We are pleased to present Pinaree Sanpitak’s second solo exhibition with Tyler Rollins Fine Art, taking place from April 19 through June 1, 2012. Pinaree is one of the most compelling and respected Thai artists of her generation, and her work can be counted among the most powerful explorations of women’s experience in all of Southeast Asia. For well over twenty years, her primary inspiration has been the female body, distilled to its most basic forms and imbued with an ethereal spirituality.

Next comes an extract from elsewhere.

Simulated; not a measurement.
{"material": "amorphous Si₂Sm₂O₇ on GaN", "family": "amorphous insulators on GaN and silicon carbide", "design": {"channel": "GaN", "host": "Si", "guest": "Sm", "share": 0.5, "nitrogen": 0}, "what": "one cell of amorphous Si₂Sm₂O₇", "formula": "Sm20O70Si20", "method": "Quenched from the melt with the learned potential PET-MAD, which also gave the vibrations, and relaxed with its cell in r²SCAN (our DFT code). The gap with vibrations is from one snapshot, so its difference from the gap at rest is noisy. A gap is at Γ. It passes over one filled level for every 20 anions, and up to as many empty ones that are spread over fewer than ten atoms. The optical permittivity is from r²SCAN in VASP.", "check_against_measurements": {"summary": "Barriers for holes were compared with 18 photoemission values from three groups, mostly of simple oxides on GaN. A change of insulator within one group's values was 0.63 eV off, against 1.03 eV for predicting no change, but among the metal oxides alone it was hardly better than predicting no change. Barriers for electrons failed the same check (1.6 eV off, no better than no change), and oxynitrides, the interface's own dipole and the other properties are unchecked.", "properties": {"barrier for holes": {"bar": "missed, with an error in a change of 0.63 eV, where 0.5 was allowed and predicting no change gives 1.03", "least_change_taken_as_resolved": "0.65 eV"}}, "failed": {"barrier for electrons": "an error in a change of 1.63 eV, against a bar of 0.50 and 1.60 for predicting no change"}}, "known_limit": "Against 12 measured cases on GaN and SiC, ten of this method's conduction edges were within about 0.8 eV, as often high as low. MgO's was about 3 eV too low, and that of an oxide of Al and Ti 1.5 eV too high. So a change in the barrier for electrons between insulators was no better than predicting none. Where our DFT code holds a lanthanide's 4f shell in the core, it uses pslibrary's PAW files with an added f projector. That projector was set by agreement with VASP, so a repeat in VASP isn't wholly independent.", "caveats": ["The learned potential treated Sm as Y. DFT has Sm with its 4f shell in the core, so the edges leave out any 4f levels.", "By our own rule, a cell is partly crystallised if its cations' strongest Bragg peak is over half a perfect crystal's. Glassy ones have 0.15 to 0.4 of it, and some lie between.", "The hybrid's gaps of these glasses can miss those of real films by about 2 eV either way. Silica's is 9.9 eV against a measured 8.9 (Afanas'ev and Stesmans, 2000), and MgO's barriers on GaN are 2.3 eV for holes and 0.1 for electrons, against a measured 1.2 and 2.8 (Supardan and colleagues, 2019)."], "quench_ps": 13.8, "partly_crystallised": false, "density_g_cm3": 4.638, "optical_permittivity_zz": 2.92, "gap_ev": {"r2scan": 4.644, "hse06": 5.641, "dielectric_dependent_pbe0": 7.226, "dielectric_dependent_pbe0_with_vibrations": 6.903}, "cations": {"Si": {"anions_around": 4.0, "median_bond_angstrom": 1.627}, "Sm": {"anions_around": 6.25, "median_bond_angstrom": 2.364}}, "largest_force_left_ev_angstrom": 0.031, "structure_from_learned_potential": {"lattice_angstrom": [[11.792, 0.0, 0.0], [0.0, 11.792, 0.0], [0.0, 0.0, 11.792]], "sites_fractional": [["Sm", 0.4021, 0.0976, 0.503], ["O", 0.5553, 0.8077, 0.7763], ["O", 0.473, 0.53, 0.8188], ["Sm", 0.6009, 0.4298, 0.9315], ["Si", 0.0147, 0.901, 0.6491], ["Sm", 0.8435, 0.7245, 0.614], ["O", 0.9128, 0.5464, 0.2548], ["Si", 0.2019, 0.6188, 0.4739], ["Si", 0.2132, 0.9595, 0.0131], ["O", 0.9408, 0.8793, 0.5349], ["Si", 0.6901, 0.8379, 0.7891], ["O", 0.4009, 0.4938, 0.2226], ["O", 0.3416, 0.3739, 0.3939], ["Si", 0.8186, 0.4733, 0.7759], ["Si", 0.399, 0.4933, 0.3631], ["Si", 0.0183, 0.132, 0.9988], ["O", 0.8627, 0.347, 0.7813], ["O", 0.3253, 0.7405, 0.2211], ["Si", 0.3817, 0.5579, 0.918], ["O", 0.1144, 0.5443, 0.4026], ["O", 0.1815, 0.7608, 0.4767], ["O", 0.7463, 0.8902, 0.6762], ["O", 0.8305, 0.525, 0.9091], ["Sm", 0.1465, 0.1092, 0.2542], ["O", 0.1465, 0.9383, 0.6101], ["O", 0.8897, 0.1147, 0.9514], ["Si", 0.1551, 0.3111, 0.6652], ["O", 0.2544, 0.1678, 0.4077], ["O", 0.4716, 0.9039, 0.1512], ["O", 0.739, 0.7063, 0.7856], ["O", 0.531, 0.0578, 0.9256], ["O", 0.6713, 0.9161, 0.3188], ["O", 0.6873, 0.1281, 0.7748], ["O", 0.7165, 0.5921, 0.3427], ["Sm", 0.8974, 0.1752, 0.76], ["Sm", 0.4545, 0.0862, 0.109], ["O", 0.0044, 0.4572, 0.0458], ["O", 0.2585, 0.5358, 0.8655], ["O", 0.6802, 0.4765, 0.7645], ["O", 0.6141, 0.5867, 0.0203], ["Si", 0.2469, 0.8513, 0.5641], ["O", 0.7019, 0.115, 0.4077], ["O", 0.3341, 0.9196, 0.4859], ["O", 0.2664, 0.051, 0.1013], ["Sm", 0.5812, 0.6249, 0.71], ["Sm", 0.6886, 0.0488, 0.5991], ["O", 0.1782, 0.5861, 0.6039], ["O", 0.3923, 0.6797, 0.9741], ["Sm", 0.157, 0.0686, 0.7869], ["O", 0.8464, 0.7707, 0.3003], ["Si", 0.6306, 0.0506, 0.3096], ["O", 0.8479, 0.1329, 0.5927], ["O", 0.2239, 0.4215, 0.0958], ["Si", 0.2241, 0.3027, 0.4075], ["O", 0.92, 0.6745, 0.0398], ["O", 0.2728, 0.3053, 0.744], ["Sm", 0.998, 0.4734, 0.543], ["O", 0.8211, 0.9376, 0.1509], ["O", 0.2798, 0.9563, 0.8923], ["O", 0.0294, 0.1677, 0.1268], ["O", 0.4369, 0.2531, 0.5915], ["O", 0.677, 0.7676, 0.147], ["O", 0.9884, 0.9964, 0.7425], ["Si", 0.9525, 0.5622, 0.9741], ["O", 0.3996, 0.2706, 0.1388], ["O", 0.1939, 0.8336, 0.0619], ["O", 0.0839, 0.411, 0.7209], ["O", 0.9054, 0.639, 0.4622], ["O", 0.0437, 0.5767, 0.8738], ["Si", 0.3872, 0.2305, 0.7138], ["Sm", 0.0815, 0.4961, 0.2216], ["Sm", 0.7399, 0.0394, 0.025], ["Sm", 0.0214, 0.8564, 0.3607], ["O", 0.4843, 0.2476, 0.8119], ["O", 0.6457, 0.2447, 0.9624], ["Si", 0.2014, 0.7925, 0.195], ["Sm", 0.8893, 0.1746, 0.4253], ["O", 0.1002, 0.7105, 0.2346], ["Si", 0.5893, 0.1693, 0.8631], ["O", 0.514, 0.0056, 0.6226], ["Si", 0.3567, 0.3982, 0.123], ["O", 0.1846, 0.9099, 0.2726], ["O", 0.0064, 0.0423, 0.3532], ["O", 0.3004, 0.8, 0.6802], ["Si", 0.8483, 0.6291, 0.3362], ["Sm", 0.4256, 0.9379, 0.7711], ["O", 0.4942, 0.0503, 0.3431], ["Si", 0.7527, 0.8482, 0.2267], ["O", 0.0889, 0.0113, 0.9714], ["O", 0.1366, 0.317, 0.304], ["O", 0.3278, 0.5968, 0.423], ["O", 0.3323, 0.1005, 0.7137], ["O", 0.9229, 0.3423, 0.4589], ["O", 0.8755, 0.5487, 0.676], ["O", 0.1742, 0.3431, 0.5318], ["Sm", 0.7522, 0.7019, 0.9898], ["O", 0.6394, 0.6645, 0.5386], ["O", 0.7227, 0.8856, 0.9126], ["O", 0.0876, 0.1928, 0.6705], ["Sm", 0.1616, 0.6637, 0.7646], ["Sm", 0.1327, 0.4051, 0.9168], ["Si", 0.6025, 0.6241, 0.4107], ["O", 0.015, 0.774, 0.7055], ["O", 0.6372, 0.0963, 0.1796], ["O", 0.5249, 0.5078, 0.4165], ["Sm", 0.4242, 0.8637, 0.3233], ["O", 0.0796, 0.2133, 0.9021], ["O", 0.4195, 0.4506, 0.0061], ["O", 0.5297, 0.7134, 0.3358], ["Sm", 0.4938, 0.7038, 0.1259]]}, "structure_after_r2scan": {"lattice_angstrom": [[12.543, -0.05, -0.129], [-0.05, 11.508, -0.272], [-0.129, -0.272, 11.639]], "sites_fractional": [["Sm", 0.4041, 0.1226, 0.4988], ["O", 0.564, 0.803, 0.7633], ["O", 0.4686, 0.5101, 0.814], ["Sm", 0.587, 0.4098, 0.9409], ["Si", 0.0157, 0.9005, 0.6337], ["Sm", 0.8403, 0.7205, 0.6184], ["O", 0.9008, 0.5372, 0.2502], ["Si", 0.2042, 0.6226, 0.4868], ["Si", 0.2138, 0.9413, 0.0035], ["O", 0.9459, 0.8718, 0.517], ["Si", 0.6886, 0.836, 0.7905], ["O", 0.4008, 0.5083, 0.2329], ["O", 0.3469, 0.3683, 0.3856], ["Si", 0.8151, 0.4629, 0.7864], ["Si", 0.398, 0.496, 0.3735], ["Si", 0.0316, 0.1344, 0.9883], ["O", 0.8496, 0.3313, 0.7905], ["O", 0.3194, 0.759, 0.2379], ["Si", 0.3858, 0.5654, 0.9071], ["O", 0.1141, 0.5492, 0.4157], ["O", 0.1899, 0.7607, 0.463], ["O", 0.7463, 0.8896, 0.682], ["O", 0.8491, 0.5324, 0.9102], ["Sm", 0.1446, 0.1116, 0.2505], ["O", 0.1433, 0.9309, 0.6074], ["O", 0.9069, 0.1058, 0.9748], ["Si", 0.1787, 0.3144, 0.6614], ["O", 0.2528, 0.1745, 0.4051], ["O", 0.4756, 0.897, 0.1721], ["O", 0.7359, 0.7026, 0.7901], ["O", 0.4832, 0.0429, 0.9317], ["O", 0.6607, 0.9259, 0.3383], ["O", 0.5941, 0.0818, 0.756], ["O", 0.7069, 0.5543, 0.341], ["Sm", 0.9512, 0.2098, 0.6956], ["Sm", 0.4487, 0.0815, 0.1222], ["O", 0.0139, 0.4754, 0.0384], ["O", 0.2632, 0.5519, 0.8657], ["O", 0.6833, 0.4676, 0.7856], ["O", 0.6193, 0.5765, 0.0275], ["Si", 0.2436, 0.8641, 0.5449], ["O", 0.6868, 0.1413, 0.4109], ["O", 0.3067, 0.949, 0.4659], ["O", 0.273, 0.0346, 0.0918], ["Sm", 0.5834, 0.6055, 0.7073], ["Sm", 0.6774, 0.0402, 0.5905], ["O", 0.1783, 0.6054, 0.6209], ["O", 0.4132, 0.6967, 0.9483], ["Sm", 0.1691, 0.061, 0.7776], ["O", 0.8112, 0.7511, 0.3194], ["Si", 0.6238, 0.0643, 0.313], ["O", 0.8401, 0.1131, 0.5739], ["O", 0.2309, 0.4288, 0.1023], ["Si", 0.2293, 0.3127, 0.4088], ["O", 0.9262, 0.6963, 0.038], ["O", 0.2795, 0.3159, 0.7577], ["Sm", 0.0094, 0.4867, 0.564], ["O", 0.8273, 0.9316, 0.1987], ["O", 0.2611, 0.9142, 0.8734], ["O", 0.0662, 0.1986, 0.1069], ["O", 0.4461, 0.2761, 0.6171], ["O", 0.6686, 0.7821, 0.1484], ["O", 0.9963, 0.0113, 0.7205], ["Si", 0.965, 0.5825, 0.9685], ["O", 0.4064, 0.2859, 0.1302], ["O", 0.1961, 0.8146, 0.0554], ["O", 0.0865, 0.3902, 0.7222], ["O", 0.8865, 0.6089, 0.4658], ["O", 0.054, 0.5954, 0.8708], ["Si", 0.3911, 0.2437, 0.7322], ["Sm", 0.0774, 0.4984, 0.2242], ["Sm", 0.7578, 0.0446, 0.0378], ["Sm", 0.9855, 0.8669, 0.3201], ["O", 0.4722, 0.2531, 0.8454], ["O", 0.6431, 0.2013, 0.9607], ["Si", 0.1993, 0.789, 0.1971], ["Sm", 0.8728, 0.1815, 0.4109], ["O", 0.1083, 0.6941, 0.2219], ["Si", 0.5546, 0.1419, 0.8745], ["O", 0.5063, 0.9708, 0.555], ["Si", 0.3573, 0.4132, 0.1253], ["O", 0.1498, 0.9108, 0.2544], ["O", 0.9934, 0.0604, 0.3359], ["O", 0.3108, 0.8156, 0.6531], ["Si", 0.8293, 0.6054, 0.3397], ["Sm", 0.4351, 0.9332, 0.7497], ["O", 0.4944, 0.0729, 0.3324], ["Si", 0.7374, 0.8464, 0.249], ["O", 0.1002, 0.0081, 0.9677], ["O", 0.1367, 0.3276, 0.315], ["O", 0.3254, 0.5904, 0.4442], ["O", 0.3485, 0.1074, 0.7136], ["O", 0.9517, 0.3116, 0.5239], ["O", 0.8657, 0.5351, 0.6834], ["O", 0.2035, 0.3674, 0.5385], ["Sm", 0.7536, 0.6966, 0.996], ["O", 0.6523, 0.6556, 0.5378], ["O", 0.7148, 0.8904, 0.9182], ["O", 0.1357, 0.1847, 0.6394], ["Sm", 0.1759, 0.7091, 0.7892], ["Sm", 0.1414, 0.4132, 0.9201], ["Si", 0.6066, 0.6081, 0.412], ["O", 0.0115, 0.7793, 0.7017], ["O", 0.6432, 0.0954, 0.1822], ["O", 0.5176, 0.5041, 0.4311], ["Sm", 0.4458, 0.8665, 0.357], ["O", 0.0774, 0.2074, 0.8797], ["O", 0.4143, 0.4771, 0.0148], ["O", 0.5423, 0.7015, 0.3386], ["Sm", 0.4895, 0.7037, 0.1276]]}, "run_times": ["r²SCAN and HSE06 on the channel's crystal in our DFT code (4 atoms): 11 s on 16 vCPUs (Intel Xeon).", "melt, quench and vibrations of the glass with PET-MAD, 6 runs (110 atoms): 1,749 to 2,078 s each on 4 vCPUs (AMD EPYC).", "r²SCAN relaxation of the glass in our DFT code, 6 runs (110 atoms): 252 to 716 s each on 16 vCPUs (Intel Xeon).", "levels of the glass in our DFT code, once with HSE06 and twice with dielectric-dependent PBE0, 6 runs (110 atoms): 326 to 575 s each on 16 vCPUs (Intel Xeon).", "melt and quench of the insulator on the channel with PET-MAD, 10 runs (287 atoms): 1,503 to 2,145 s each on 16 vCPUs (AMD EPYC).", "r²SCAN relaxation of the stack in our DFT code, 10 runs (377 atoms): 416 to 1,631 s each on 16 vCPUs (Intel Xeon)."]}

Entitled Hanging by a Thread, the exhibition centers on a installation of the same title that is the artist’s response to the recent flooding in Bangkok, where she lives and works. Using traditional Thai printed cotton Paa-Lai fabrics of the type that were included in the royal sponsored relief bags, Pinaree has constructed a group of woven hammocks that will be suspended in the gallery from slender threads. These quite, cocoon-like forms evoke a sense of nurturing, refuge, and contemplation, as well as the precariousness of life. Pinaree explains that “the Paa-Lai hammocks represent the situation of precarious times balancing traditional and modern values. The hammocks are presence of the body, bare and contemplating. The body waiting to slow down. The body floating. The body just hanging by a thread. Thus a situation I believe we all share.” Also included in the exhibition is Bare Silhouettes, a new series of embroidered works on silk panels that reference Pinaree’s 1998-99 Womanly Abstract series through the bare female form of these simple patterns.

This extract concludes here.